Micky Dolenz and Kelly Clarkson have more in common than one might think. The distance between a Monkee from the Summer of Love and our first “American Idol” may seem vast, but both engineered splits from powerful music moguls on their third and pivotal albums.
Miss Clarkson recently liberated herself from Clive Davis, chairman of the BMG Label Group. She insisted on creative control over the new album, “My December,” casting aside suggestions that she tap into Mr. Davis’ reservoir of bankable pop songwriters.
The Monkees recorded their third album, “Headquarters,” without the “golden ear,” rock impresario Don Kirshner, who supervised the group’s transition from a silly sitcom act into recording superstars.
So far, Miss Clarkson has canceled an upcoming tour and faces the prospect of diminished album sales without Mr. Davis’ pop machinery behind her.

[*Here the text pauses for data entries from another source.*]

First-principles data

## Al2 Pd1 (Fm-3m), Mo_Al defect, 1 of 32 replaced
LDA results
remark: doubtful: it includes the strain energy of another functional's geometry
substitution energy: 2.8 eV

## ordered Zr₀.₅Ti₀.₅Pd (P4/mmm), (110) surface plane, 10.8 Å thick film
HSE06 results
density of states within about 0.2 eV of the Fermi level: 0.728 states/eV per atom

## double perovskite Ba₂InSbO₆
HSE06 results
calculated widest gap near the Fermi level: 2.556 eV
calculated gap between filled and empty levels: 2.556 eV

## Ag1 La1 Pt4 (F-43m), Cu_Pt defect, 1 of 16 replaced
PBEsol results
remark: doubtful
substitution energy: 0.5 eV

## Au1 Cl1 Rb2 (R-3m), (10-10) surface plane, 8.1 Å thick film
optB88-vdW results
remark: doubtful: it includes the strain energy of another functional's geometry
surface energy: 0.4 J/m2

## Al3 Ga2 Zr1 (C2/c), (001) surface plane, 15.6 Å thick film
r2SCAN results
density of states within about 0.2 eV of the Fermi level: 0.265 states/eV per atom

## Mn1 Se4 Yb2 (I4₁/amd), Bi_Mn defect, 1 of 4 replaced
PBEsol results
remark: doubtful
density of states within about 0.4 eV of the Fermi level: 2.647 states/eV per atom
spin polarisation near the Fermi level: 60.53 %
net spin moment of the cell: 8.176 μB

## ordered AgAl₀.₇₅In₀.₂₅Se₂ (C2)
PET-OMat-S (machine-learned potential) results
bulk modulus: 49 GPa

## Nb5 Pd1 V3 (Imm2)
BEEF-vdW results
density of states within about 0.4 eV of the Fermi level: 1.105 states/eV per atom
energy of mixing from Nb8Pd and V8Pd in the I4/mmm structure: 34.91 meV/atom

## Ir1 Pt2 Sn4 (R-3m)
PET-OMat-S (machine-learned potential) results
bulk modulus: 113 GPa

## CaPdTeO6 (P312)
HISS results
calculated band gap: 4.6 eV

## SrZn2Sn2 (P21/m), (100) surface, 4.7 Å film
r2SCAN+rVV10 results
surface energy: 0.8 J/m2

## SnGe2SiSe8 (P-4)
r2SCAN+D3(BJ) results
calculated widest gap near the Fermi level: 1.904 eV
calculated gap between filled and empty levels: 1.904 eV

## ordered FeGe₀.₅Si₀.₅ (P4/mmm)
PBEsol results
lattice constant a: 2.790 Å
lattice constant c: 5.615 Å
density: 8.070 g/cm³
mean distance to the nearest neighbour: 2.407 Å
shortest distance between two atoms: 2.392 Å

## Ag1 Sc2 Zn1 (P4/mmm), Ta_Sc defect, 1 of 16 replaced
HSE06 results
density of states within about 0.4 eV of the Fermi level: 0.568 states/eV per atom

## Al4 Ir1 Ni2 Ru1 (R-3m), Al_Ir (q = 0) defect, 32-atom supercell
HSE06 results
density of states within about 0.4 eV of the Fermi level: 0.377 states/eV per atom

Simulation summary

r²SCAN gives barium molybdate (P6̄) a calculated band gap Eg of 2.73 eV. In experiments on BaMoO4 (scheelite, I41/a), the optical gap is 4.47 eV (powder, ball-milled 30 min at 850 rpm, crystallite size 27 nm, UV-Vis absorption).
HSE gives Zr₂HS₃Br₃ (P1) a calculated band gap Eg of 2.97 eV.
HSE gives PtSnS (Pca2₁) a calculated band gap Eg of 1.06 eV.
HSE06+D3 predicts that RbSrSb (Pnma) has a calculated band gap Eg of 2.25 eV.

| compound | space group | case | theory | WF [eV] |
|---|---|---|---|---|
| ScTe3 | Cmcm | sheet, 1 layer | HSE06+D3(BJ) | 4.78 |
| BaLa2Se3 | P-3m1 | (10-10) surface, 7.5 Å film | r2SCAN+rVV10 | 3.34 |
| monoclinic InPt2Sr2(010) surface | C2/c | 11.9 Å film | vdW-DF2 | 2.53 |
| tetragonal Ag2YBa(110) surface | P4/mmm | 8.0 Å film | DFT (PBEsol) | 2.72 |
| trigonal Ga3ZnY2(11-20) surface | P3m1 | 6.5 Å film | DFT (PBEsol) | 4.11 |
| orthorhombic NiScMg(001) surface | Cmcm | 7.5 Å film | mBEEF | 3.62 |
| rhombohedral GaFe6(0001) surface | R-3m | 17.1 Å film | r2SCAN meta-GGA | 3.75 |
| tetragonal OsBeSi(110) surface | I4mm | 10.5 Å film | TPSS | 4.53 |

The public gets a reminder of what happened when the Monkees declared independence with Rhino’s Tuesday rerelease of “Headquarters” and “Pisces, Aquarius, Capricorn & Jones, Ltd.” The two discs, the Monkees’ third and fourth albums, respectively, found the band forging its own musical identity where one never existed but still scoring big on the pop charts. Each comes with superlative liner notes and plenty of extra cuts on the two-disc packages.
The Monkees, for those without Nickelodeon or an oldies station on their radio, were four Beatles-esque boys who sang songs and committed squeaky-clean high jinks on NBC from 1966 to ‘68. The band — two actors, two musicians — went on to sell more records than the Beatles and the Rolling Stones combined during its brief heyday. Yet the guys didn’t play their own instruments on their first two discs.
Mr. Dolenz, the group’s drummer and lead vocalist, approached the project like any other television show. “It was about this imaginary group in this imaginary beach house with imaginary adventures,” says Mr. Dolenz, who performed “Johnny B Goode” during his Monkees audition. “I was playing the part of a rock ‘n’ roll drummer. I didn’t have a problem with that initially. Underline ‘initially.’ ”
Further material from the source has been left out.